Right now we are in a massive transition time. Economies of scale are getting bigger and bigger. Whatever benchmark you want to use, it’s going to be more cows per person, even if it’s going up 10 cows, and what technology can be done to help bridge that gap and that’s nothing new. You went from bucket milking to pipeline, you went from pipeline to parlor. Now we went from parlor to bigger parlors, or to robots. 

This last week, college students from all over North America toured our farm. They were here because they were competing in the Dairy Challenge and our farm was the first stop on their tour before the competition took place.

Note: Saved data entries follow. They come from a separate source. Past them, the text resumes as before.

# A comparison of magnetic orders under pressure for F2-1: CaCu5P4O16

Its self-consistent runs. A gap that is reported also takes in k-points off these meshes
| Program | Functional | Cutoff (eV) | Cell | Å³/atom | k-points | Energy (eV) | Band edges on its mesh (eV) | Pressure (GPa) | Largest force (eV/Å) |
| --- | --- | --- | --- | --- | --- | --- | --- | --- | --- |
| Our DFT code | r2scan+rvv10 (spin) | 500 | Ca2Cu10P8O32 | 11.218 | 42 | −94214.89519 | 7.1202 8.3363 | 0.102 | 0.0020 |
| Our DFT code | r2scan+rvv10 (spin) | 500 | Ca2Cu10P8O32 | 11.330 | 42 | −94214.86749 | 6.9281 8.1931 | −0.829 | 0.0013 |
| Our DFT code | r2scan+rvv10 (spin) | 500 | Ca2Cu10P8O32 | 11.330 | 42 | −94214.87999 | 6.9560 8.1807 | −0.575 | 0.0010 |
| Our DFT code | r2scan+rvv10 (spin) | 500 | Ca2Cu10P8O32 | 11.330 | 42 | −94214.87212 | 6.9736 8.1740 | −0.678 | 0.0015 |
| Our DFT code | r2scan+rvv10 (spin) | 500 | Ca2Cu10P8O32 | 11.218 | 42 | −94214.88580 | 7.0935 8.3411 | 0.114 | 0.0009 |
| Our DFT code | r2scan+rvv10 (spin) | 500 | Ca2Cu10P8O32 | 11.218 | 42 | −94214.88275 | 7.1106 8.3306 | −0.125 | 0.0016 |
| Our DFT code | r2scan+rvv10 (spin) | 500 | Ca2Cu10P8O32 | 11.218 | 42 | −94214.87233 | 7.1234 8.3170 | −0.215 | 0.0008 |
| Our DFT code | r2scan+rvv10 (spin) | 500 | Ca2Cu10P8O32 | 10.995 | 42 | −94214.83485 | 7.4538 8.6326 | 1.609 | 0.0009 |
| Our DFT code | r2scan+rvv10 (spin) | 500 | Ca2Cu10P8O32 | 11.444 | 42 | −94214.85609 | 6.7903 8.0373 | −1.127 | 0.0019 |
| Our DFT code | r2scan+rvv10 (spin) | 500 | Ca2Cu10P8O32 | 10.995 | 42 | −94214.83483 | 7.4572 8.6317 | 1.593 | 0.0020 |
| Our DFT code | r2scan+rvv10 (spin) | 500 | Ca2Cu10P8O32 | 11.444 | 42 | −94214.85662 | 6.7875 8.0383 | −1.128 | 0.0015 |
| Our DFT code | r2scan+rvv10 (spin) | 500 | Ca2Cu10P8O32 | 10.995 | 42 | −94214.71026 | 7.3395 8.3089 | 1.531 | 0.1186 |
| Our DFT code | r2scan+rvv10 (spin) | 500 | Ca2Cu10P8O32 | 11.218 | 42 | −94214.76129 | 7.0356 8.0047 | 0.039 | 0.1104 |
| Our DFT code | r2scan+rvv10 (spin) | 500 | Ca2Cu10P8O32 | 11.444 | 42 | −94214.71367 | 6.7427 7.7125 | −1.191 | 0.1023 |

# Charges and bonding: RbXeF3, polymorph S3

Calculated with VASP (r²SCAN+rVV10, r²SCAN and HSE06).

The nominal charges in RbXeF3 are Rb +1, Xe +2 and F -1.

Charges and bonding of RbXeF3 in polymorph S3
Structure: S3 (C2/m), 20 atoms
Method: Bader basins of the density in r²SCAN with rVV10, by critic2

Bader charges (e) and basin volumes (Å³), as each element's mean (± is the change with lighter settings and to HSE06, and at least 0.01)
Rb: +0.88 ± 0.01, nominal charge +1, volume 26.2
Xe: +1.23 ± 0.04, nominal charge +2, volume 30.7
F: -0.71 ± 0.02, nominal charge -1, volume 16.4, sites from -0.88 to -0.62
Nominal charges are assumed with the formula, for every polymorph alike, and need not be this structure's oxidation states

Hirshfeld charges (e), as each element's mean
Rb +0.30, Xe +0.58, F -0.29

Least density on the line between neighbours (e/Å³), as a mean, with their mean distance and the ELF there
Xe–F: 0.82 at 2.02 Å, ELF 0.50
Rb–F: 0.11 at 2.84 Å, ELF 0.03
Rb–Xe: 0.03 at 4.00 Å, ELF 0.01
Rb–Rb: 0.02 at 3.89 Å, ELF 0.01

Range of the smooth density's electrostatic energy at the nuclei, among each element's sites (eV; not core levels: no exchange, correlation or one-centre terms)
Rb 0.12, Xe 0.05, F 4.25

Wall time and hardware
Rough PBE steps, only to start the orbitals (for the charges; the 2 starts that it took to settle the electrons), in VASP at 600 eV, 20 atoms of S3 (C2/m), 18 k-points, 94 bands: 175 s on 16 CPU cores (AMD EPYC)
r²SCAN+rVV10, self-consistent (for the charges; the 2 passes that it took to settle the electrons), in VASP at 600 eV, 20 atoms of S3 (C2/m), 18 k-points, 94 bands: 824 s on 16 CPU cores (AMD EPYC)
r²SCAN+rVV10, ELF of converged orbitals (for the charges), in VASP at 600 eV, 20 atoms of S3 (C2/m), 18 k-points, 96 bands: 7 s on 16 CPU cores (AMD EPYC)
Rough PBE steps, only to start the orbitals (for the charges' error bars), in VASP at 500 eV, 20 atoms of S3 (C2/m), 4 k-points, 96 bands: 18 s on 60 CPU cores (Intel(R) Xeon(R) Processor)
r²SCAN, self-consistent (for the charges' error bars), in VASP at 500 eV, 20 atoms of S3 (C2/m), 4 k-points, 96 bands: 78 s on 60 CPU cores (Intel(R) Xeon(R) Processor)
HSE06, self-consistent from converged r²SCAN orbitals (for the charges' error bars), in VASP at 500 eV, 20 atoms of S3 (C2/m), 4 k-points, 90 bands: 247 s on 60 CPU cores (Intel(R) Xeon(R) Processor)
Bader basins in critic2, 20 atoms of S3 (C2/m), grid 60×120×200: 4.3 s with 16 CPU threads (AMD EPYC)
Hirshfeld charges in critic2, 20 atoms of S3 (C2/m), grid 60×120×200: 11.3 s with 16 CPU threads (AMD EPYC)
# A search for spin spirals for F1: Mn2Si3S9O

Its self-consistent runs, the preliminary ones and those for corrections included. Energies and band edges depend on the cutoff and k-points, and different programs and functionals share no zero. A gap that is reported also takes in k-points off these meshes
| Program | Functional | Cutoff (eV) | Cell | Å³/atom | k-points | Energy (eV) | Band edges on its mesh (eV) | Pressure (GPa) | Largest force (eV/Å) |
| --- | --- | --- | --- | --- | --- | --- | --- | --- | --- |
| Our DFT code | r2scan+rvv10 (spin) | 500 | Mn4Si6O2S18 | 22.733 | 18 | −36896.98324 | 4.1471 6.1167 | −0.224 | 0.1674 |
| Our DFT code | r2scan+rvv10 (spin) | 500 | Mn4Si6O2S18 | 22.733 | 19 | −36896.84160 | 4.1669 6.1873 | −0.041 | 0.0978 |
| Our DFT code | r2scan+rvv10 (spin) | 500 | Mn4Si6O2S18 | 22.733 | 19 | −36896.91638 | 4.2110 6.1695 | −0.154 | 0.1680 |
| Our DFT code | r2scan+rvv10 (spin) | 500 | Mn4Si6O2S18 | 22.733 | 16 | −36896.92166 | 4.3654 6.1927 | −0.143 | 0.2099 |
| Our DFT code | r2scan+rvv10 (spin) | 500 | Mn4Si6O2S18 | 22.733 | 16 | −36896.82374 | 4.3978 6.1554 | −0.037 | 0.0914 |
| Our DFT code | r2scan+rvv10 (spin) | 500 | Mn4Si6O2S18 | 22.733 | 19 | −36896.83395 | 4.3592 6.1440 | −0.047 | 0.2202 |
| Our DFT code | r2scan+rvv10 (spin) | 500 | Mn4Si6O2S18 | 22.733 | 18 | −36896.89865 | 4.0875 6.1108 | −0.118 | 0.1553 |
| Our DFT code | r2scan+rvv10 (spin) | 500 | Mn4Si6O2S18 | 22.733 | 19 | −36896.86077 | 4.4064 6.0887 | −0.074 | 0.1803 |
| Our DFT code | r2scan+rvv10 (spin) | 500 | Mn4Si6O2S18 | 22.733 | 18 | −36896.82786 | 4.2680 6.1581 | −0.041 | 0.0922 |
| Our DFT code | r2scan+rvv10 (spin) | 500 | Mn4Si6O2S18 | 22.733 | 18 | −36896.83805 | 4.2756 6.1844 | −0.038 | 0.0980 |
| Our DFT code | r2scan+rvv10 (spin) | 500 | Mn2Si3O1S9 | 22.733 | 31 | −18448.49027 | 4.2856 6.0857 | −0.222 | 0.1709 |
| Our DFT code | r2scan+rvv10 (spin) | 500 | Mn4Si6O2S18 | 22.733 | 18 | −36896.73291 | 4.4731 6.0722 | 0.084 | 0.0484 |
| Our DFT code | r2scan+rvv10 (spin) | 500 | Mn4Si6O2S18 | 22.733 | 19 | −36896.73318 | 4.4812 6.0916 | 0.084 | 0.0484 |
| Our DFT code | r2scan+rvv10 (spin) | 500 | Mn4Si6O2S18 | 22.733 | 16 | −36896.73288 | 4.4941 6.0862 | 0.084 | 0.0484 |
| Our DFT code | r2scan+rvv10 (spin) | 500 | Mn4Si6O2S18 | 22.733 | 19 | −36896.73287 | 4.4919 6.0852 | 0.084 | 0.0484 |
| Our DFT code | r2scan+rvv10 (spin) | 500 | Mn4Si6O2S18 | 22.733 | 18 | −36896.73294 | 4.4602 6.0782 | 0.084 | 0.0484 |
| Our DFT code | r2scan+rvv10 (spin) | 500 | Mn4Si6O2S18 | 22.733 | 18 | −36896.73316 | 4.4652 6.0791 | 0.084 | 0.0484 |
| Our DFT code | r2scan+rvv10 (spin) | 500 | Mn4Si6O2S18 | 22.733 | 18 | −36896.73315 | 4.4744 6.0907 | 0.084 | 0.0484 |
| Our DFT code | r2scan+rvv10 (spin) | 500 | Mn2Si3O1S9 | 22.733 | 31 | −18448.36647 | 4.4616 6.0862 | 0.084 | 0.0484 |
| Our DFT code | r2scan+rvv10 (non-collinear) | 500 | Mn6Si9O3S27 | 22.733 | 22 | −55345.47384 | 4.2366 6.0932 |  |  |
| Our DFT code | r2scan+rvv10 (spin) | 500 | Mn4Si6O2S18 | 22.733 | 31 | −36896.98326 | 4.1490 6.1141 | −0.224 | 0.1674 |

# Optical properties: NaFeCuO2, polymorph S33

The nominal charges in NaFeCuO2 are Na +1, Fe +2, Cu +1 and O -2.

Optical properties of NaFeCuO2 in polymorph S33
Structure: S33 (Cm), 60 atoms
Spins: collinear, with opposed sublattices, the lowest order found in this cell; U − J: Fe 2.7 eV, as calculated in VASP for this composition, chosen within the range tried to match HSE06's moment
No gap as relaxed, with no U and the relaxation's own spin order: S33 (Cm)
Method: independent electrons in r²SCAN+rVV10+U, with an assumed damping of 0.1 eV
Left out: excitons, local fields (not in the ±; a field response has them), transitions that need a phonon, spin–orbit coupling in the spectrum, bands over 22 eV up, transitions within an open shell, off-diagonal parts between bands

VASP, squared plasma energy along x, y, z (eV²; no gap; filling smeared by 0.2 eV)
2×2×2: 0.000, 0.000, 0.000
3×2×2: 0.004, 0.686, 0.008
4×2×2: 0.000, 3.041, 0.000
mean without 2×2×2, where symmetry cancels every velocity: 0.002, 1.863, 0.004
used in its place: principal plasma energies from a separate interpolation of the bands in BoltzTraP2 (their errors aren't in the ± below), along their own axes: 0.088 eV along (0.97, 0.00, 0.24), 0.873 eV along (-0.24, 0.00, 0.97) and 1.760 eV along (0.00, 1.00, 0.00)
no free electrons' plasma edge (ε₁ is already positive at 0.1 eV) along: x, z

First and highest prominent peaks of the mean ε₂ between bands from 0.3 to 10 eV
5.34 eV: 4.37
These are local peaks, and ε₂ between bands is larger at lower energies: 9.0 at 1 eV

Colour of reflected daylight (CIELAB)
L* 55, a* 5, b* 2

Values (of the mean spectrum of three close k-meshes; ± is their scatter, and at least the last digit; the count along a₂ and a₃ wasn't varied)
Plasma energy of the free electrons, as a root mean square (eV): 1.14
Least principal plasma energy (eV): 0.09
Greatest principal plasma energy (eV): 1.76
Plasma edge along y, where ε₁ first rises through zero (eV): 0.63 ± 0.15
Reflectance at 193 nm (%): 22.7 ± 2.2
Reflectance at 450 nm (%): 21.9 ± 1.9
Reflectance at 589 nm (%): 23.8 ± 1.5
Reflectance at 1550 nm (%): 36.4 ± 1.4

Wall time and hardware
r²SCAN+rVV10+U, self-consistent (for the spectrum), in VASP at 600 eV, 60 atoms of S33 (Cm), 50 k-points, 340 bands: 18842 s on 16 CPU cores (AMD EPYC)
r²SCAN+rVV10+U, dielectric function at the held density (for the spectrum), in VASP at 600 eV, 60 atoms of S33 (Cm), 6 k-points, 496 bands: 955 s on 16 CPU cores (AMD EPYC)
r²SCAN+rVV10+U, dielectric function at the held density (for the spectrum), in VASP at 600 eV, 60 atoms of S33 (Cm), 8 k-points, 496 bands: 1094 s on 16 CPU cores (AMD EPYC)
r²SCAN+rVV10+U, dielectric function at the held density (for the spectrum), in VASP at 600 eV, 60 atoms of S33 (Cm), 10 k-points, 496 bands: 1458 s on 16 CPU cores (AMD EPYC)

# Thermal expansion and heat capacity: Na3LiGa2Cu3Ag3I12, polymorph S110

The nominal charges in Na3LiGa2Cu3Ag3I12 are Na +1, Li +1, Ga +1, Cu +1, Ag +1 and I -1.

Thermal expansion and heat capacity of polymorph S110, from harmonic phonons in the learned potential
| At 300 K | Value | Error bar | The bar covers |
| --- | --- | --- | --- |
| Volume expansion, first order (10⁻⁶/K) | 73.2 | ±21.8 | supercell, mesh and strain; the two theories |
| Volume expansion, quasi-harmonic over volume (10⁻⁶/K) | 94.9 | ±24.9 | the two theories; the fit's range |
| Grüneisen parameter, αBV/Cv | 1.29 | ±0.38 | supercell, mesh and strain; the two theories |
| Cp (J/(K mol of atoms)) | 25.26 | ±0.48 | supercell, mesh and strain; the expansion's bar |
| Vibrational entropy (J/(K mol of atoms)) | 50.72 | ±0.01 | supercell, mesh and strain |
| Static bulk modulus (GPa) | 23.0 | ±0.1 | supercell, mesh and strain |
| Bulk modulus, quasi-harmonic over volume (GPa) | 18.1 | ±0.8 | the fit's range |
| Cp (J/(g K)) | 0.269 | ±0.005 | supercell, mesh and strain; the expansion's bar |
| Debye temperature of the hot limit, from the mean square frequency (K) | 190 | not calculated | nothing |

Linear expansion of S110 at 300 K, to first order (10⁻⁶/K)
| Run | Along a | Along b | Along c | Least principal value | Middle | Greatest |
| --- | --- | --- | --- | --- | --- | --- |
| Main | 33.9 | 22.6 | 19.7 | 13.1 | 21.3 | 38.8 |
| Repeated with other settings | 36.9 | 21.9 | 17.9 | 13.6 | 19.5 | 38.7 |

Against temperature
| T (K) | Volume expansion, first order (10⁻⁶/K) | Volume expansion, quasi-harmonic over volume (10⁻⁶/K) | Cp, first order (J/(g K)) | Bulk modulus, quasi-harmonic over volume (GPa) |
| --- | --- | --- | --- | --- |
| 100 | 60.8 | 67.7 | 0.228 | 21.2 |
| 200 | 70.9 | 84.5 | 0.260 | 19.7 |
| 300 | 73.2 | 94.9 | 0.269 | 18.1 |
| 400 | 73.9 | 106.0 | 0.275 | 16.4 |
| 600 | 74.5 | none | 0.282 | none |

Sources of the error bar on the first-order volume expansion of S110, added in quadrature
| Source | Arithmetic | Change (10⁻⁶/K) |
| --- | --- | --- |
| supercell, mesh and strain | 71.77 − 73.15 | −1.38 |
| the two theories | 94.90 − 73.15 | 21.75 |

Limits and warnings
No bar covers anharmonicity beyond the quasi-harmonic level or the functional's error.
For these phonons DFT's structure of S110 was relaxed afresh in the learned potential, which changed it by −0.4% in volume and up to 0.40 Å in an atom's place. The phonons are those of the result, which can differ from the search's structure too.
In S110 46% of the rms force at 300 K isn't harmonic, so its values at that temperature and above are rough.
For Li in S110 47% of the rms force isn't harmonic at 100 K, so that element's motion is rough from there.
No separate long-range electric term is added to the phonons, so the splitting of longitudinal from transverse optical modes is missing at Γ and rough near it.
Values above room temperature assume that the phase survives.

Wall time and hardware
The relaxation and the phonons at rest, under strain and at each volume, with their tests, in the learned potential, for S110 (24 atoms in the cell): 39 s on one H100 and 20 CPU cores, both shared with up to five other calculations.

# The study of self-trapping for RbTlP2O6: KRbTlP3O9

Its other runs
| Program | Run | Functional | Cutoff or basis | Atoms | k-mesh | Energy (eV) | Levels round the gap (eV) |
| --- | --- | --- | --- | --- | --- | --- | --- |
| VASP | supercell | pbesol | 300 eV | 80 | one point | −532.78054 | 0.416 0.459 5.149 5.439 |
| VASP | supercell | r2scan+rvv10 | 420 eV | 80 | one point | −1130.29200 | 0.230 0.253 5.570 5.718 |
| VASP | supercell distorted for a carrier | pbesol | 300 eV | 80 | one point | −531.83398 | 0.417 2.079 5.126 5.317 |
| VASP | supercell distorted for a carrier | pbesol | 300 eV | 80 | one point | −531.80993 | 0.431 2.100 5.120 5.314 |
| VASP | supercell distorted for a carrier | pbesol | 300 eV | 80 | one point | −531.88222 | 0.411 2.023 5.130 5.324 |
| VASP | supercell distorted for a carrier | pbesol | 300 eV | 80 | one point | −531.83538 | 0.416 2.078 5.123 5.323 |
| VASP | supercell distorted for a carrier | pbesol | 300 eV | 80 | one point | −531.81346 | 0.413 2.097 5.122 5.321 |
| VASP | supercell distorted for a carrier | pbesol | 300 eV | 80 | one point | −531.87532 | 0.422 2.034 5.127 5.328 |
| VASP | supercell distorted for a carrier | r2scan+rvv10 | 420 eV | 80 | one point | −1129.20203 | 0.236 2.115 5.516 5.573 |
| VASP | supercell | pbesol | 300 eV | 80 | one point | −532.77761 | 0.414 0.456 5.147 5.438 |
| VASP | supercell distorted for a carrier | pbesol | 300 eV | 80 | one point | −532.35117 | 0.971 1.190 5.146 5.322 |
| VASP | supercell distorted for a carrier | pbesol | 300 eV | 80 | one point | −532.33705 | 0.981 1.221 5.154 5.338 |
| VASP | supercell distorted for a carrier | r2scan+rvv10 | 420 eV | 80 | one point | −1129.80392 | 0.864 1.100 5.554 5.587 |
# A search for the first reaction for S3: TlPd2Cl5

Its self-consistent runs, the preliminary ones and those for corrections included. Energies and band edges depend on the cutoff and k-points, and different programs and functionals share no zero
| Program | Functional | Cutoff (eV) | Cell | Å³/atom | k-points | Energy (eV) | Pressure (GPa) | Largest force (eV/Å) |
| --- | --- | --- | --- | --- | --- | --- | --- | --- |
| VASP | r2scan+rvv10 (spin) | 500 | Pd2Cl4 | 23.257 | 14 | −69.23004 |  | 0.0046 |
| VASP | r2scan+rvv10 | 600 | Pd2Cl4 | 21.706 | 14 | −69.29580 | −0.017 | 0.0032 |
| VASP | r2scan+rvv10 | 600 | Pd2Cl4 | 21.706 | 64 | −69.29589 | 0.092 | 0.0048 |
| VASP | r2scan+rvv10 | 600 | Pd2Cl4 | 21.706 | 52 | −69.29586 | 0.091 | 0.0048 |
| VASP | r2scan+rvv10 (spin) | 500 | Tl1Pd1Cl3 | 23.754 | 8 | −95.52814 |  | 0.0000 |
| VASP | r2scan+rvv10 | 600 | Tl1Pd1Cl3 | 23.282 | 8 | −95.55498 | 0.111 | 0.0000 |
| VASP | r2scan+rvv10 (spin) | 500 | Tl1Pd1Cl3 | 23.282 | 10 | −95.50391 |  | 0.0000 |
| VASP | r2scan+rvv10 | 500 | Tl1Pd1Cl3 | 23.282 | 10 | −95.50262 |  | 0.0000 |
| VASP | r2scan+rvv10 | 600 | Tl1Pd1Cl3 | 23.282 | 28 | −95.51882 | 0.284 | 0.0000 |
| VASP | r2scan+rvv10 | 600 | N1H3 | 487.500 | 1 | −20.19735 | −0.005 | 0.0042 |
| VASP | r2scan+rvv10 | 600 | N1H3 | 487.500 | 1 | −20.19734 | −0.005 | 0.0042 |
| VASP | r2scan+rvv10 (spin) | 500 | H12N4 | 7.914 | 8 | −82.50638 |  | 0.1259 |
| VASP | r2scan+rvv10 | 600 | H12N4 | 7.282 | 6 | −82.60072 | −0.082 | 0.0177 |
| VASP | r2scan+rvv10 | 600 | H12N4 | 7.282 | 22 | −82.60153 | −0.387 | 0.0177 |
| VASP | r2scan+rvv10 (spin) | 500 | H12N4 | 9.545 | 6 | −82.32498 |  | 0.1513 |
| VASP | r2scan+rvv10 | 600 | H12N4 | 7.247 | 4 | −82.60042 | −0.062 | 0.0246 |
| VASP | r2scan+rvv10 | 600 | H12N4 | 7.211 | 6 | −82.60067 | −0.013 | 0.0100 |
| VASP | r2scan+rvv10 | 600 | H12N4 | 7.211 | 22 | −82.60118 | −0.214 | 0.0098 |
| VASP | r2scan+rvv10 (spin) | 500 | H12N4 | 7.139 | 16 | −82.50115 |  | 0.1268 |
| VASP | r2scan+rvv10 | 600 | H12N4 | 6.924 | 10 | −82.57303 | −0.030 | 0.0196 |
| VASP | r2scan+rvv10 | 600 | H12N4 | 6.924 | 48 | −82.57322 | −0.315 | 0.0191 |
| VASP | r2scan+rvv10 (spin) | 500 | Pd1Cl4N2H8 | 14.123 | 8 | −99.81214 |  | 0.1520 |
| VASP | r2scan+rvv10 | 600 | Pd1Cl4N2H8 | 14.048 | 7 | −99.87481 | −0.010 | 0.0062 |
| VASP | r2scan+rvv10 | 600 | Pd1Cl4N2H8 | 14.048 | 18 | −99.87635 | −0.052 | 0.0069 |
| VASP | r2scan+rvv10 (spin) | 500 | Tl16Pd12Cl40 | 27.310 | 3 | −1389.15850 |  | 0.1793 |
| VASP | r2scan+rvv10 | 600 | Tl16Pd12Cl40 | 25.512 | 2 | −1390.01121 | 0.010 | 0.0052 |
| VASP | r2scan+rvv10 | 600 | Tl16Pd12Cl40 | 25.512 | 6 | −1390.00378 | 0.063 | 0.0075 |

These teams then traveled to some very progressive dairy farms around the area and spent time pouring over the details of each farm, they look at all the different areas from feed to cow health to employee management and more. In the end, the teams make recommendations on how the farms could improve for the future. The farms they visit are already doing things very well. But the competition is very much like farming in that the tiny details can be what make a farm survive for the future. (You can read more about it HERE

When I think about the people in the highrise buildings in the center of New York City who has never stepped foot on a farm, I wonder if they know what this life is like. I of course hope that they know that we actually really do care about our animals. I know there is a disconnect. People don’t see how we actually are caretakers of our planet and caretakers of our cows. They believe that the little red barn and black and white cows that I grew up with are the correct way forward. They don’t see that we can have the big farms and we can have the small farms and in fact, we need both. The future of our farms relies on how we manage what we have, no matter what size our farm is.